In its order, the trial court found, inter alia:
3. The current action was filed on [7 April 2022], ten years after the [Initial J]udgment, but prior to the [A]mended [J]udgment.
4. There is nothing in [the Amended Judgment] to indicate that any motion was filed to amend the [Initial J]udgment, nor anything to indicate that [D]efendants were given notice or an opportunity to be heard about the amendment.
. . . .
6. [P]laintiffs have not set out the legal basis upon which the amendment to the judgment was made, nor cited any authority of the [c]ourt to make such an amendment nineteen months after the [Initial J]udgment. Rule 59(e) of the Rules of Civil Procedure provides that a motion to amend a judgment must be made within [ten] days after the entry of the judgment, which was not done. Rule 60(b)(1) may give authority to amend a judgment to correct the party, however, this provision is limited to one year after the judgment was entered. [P]laintiff[s] do not assert the correction was clerical in nature in that [P]laintiff[s] contend the statute of limitations should begin after the amended judgment, and the changing of the name of the party in a case, to which is entitled to judgment, would be substantive.

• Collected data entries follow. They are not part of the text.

Approximate values from a learned model for materials that may not exist (not calculations):

Ba2Ca2GeTe2 (Fdd2), V_{Te}⁰, tellurium chemical potential at its upper limit / ML-r2SCAN+rVV10 / E_form 4.47 eV
Co6Cu2NiPt27 (Fddd) / ML-DFT-r2SCAN / shear modulus μ 86 GPa
largely disordered GaRe on top of HfO2 / ML-DFT-r2SCAN (remark: a learned potential made the glass) / work per unit area to separate the interface without relaxation 1.34 J/m2
Th3PoO8 (Cm) / ML-DFT-r2SCAN / formation energy from the elements -3.36 eV/atom
Sr6Cu23 (Fm-3m) / ML-r2SCAN, quasi-harmonic to first order / αV/3 at 300 K (r2SCAN) 18.2 ppm/K
NaSb0.5Ta0.5O3/KNbO3 heterostructure, coherently strained to (001)-oriented SrTiO3 / an ML model of a dielectric-dependent hybrid + spin-orbit coupling (remark: this method failed a lab check) / Ev(NaTa0.5Sb0.5O3) - Ev(KNbO3) -0.62 eV
La2MgHfSe6(1 1 -2) (P2_1/c) / ML-r2SCAN+rVV10 / valence band maximum below the vacuum level 5.80 eV
Ti4Co5Os4PtW2 (I-4m2) / ML-DFT-r2SCAN / shear modulus μ 113 GPa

Rule 60, however, provides: "A motion under this section does not affect the finality of a judgment or suspend its operation."
7. While it does not appear the case here, even if [P]laintiff[s] contend the correction is merely clerical and corrected under Rule 60(a), the amendment again would not affect the finality of the [Initial J]udgment or suspend its operation.
8. The Judge lacked any jurisdiction or authority to enter the amended judgment, [D]efendants were not given notice of its amendment nor the request to have it amended, the amendment was not timely, and the amendment had no affect [sic] on the finality of the original judgment nor suspend its operation.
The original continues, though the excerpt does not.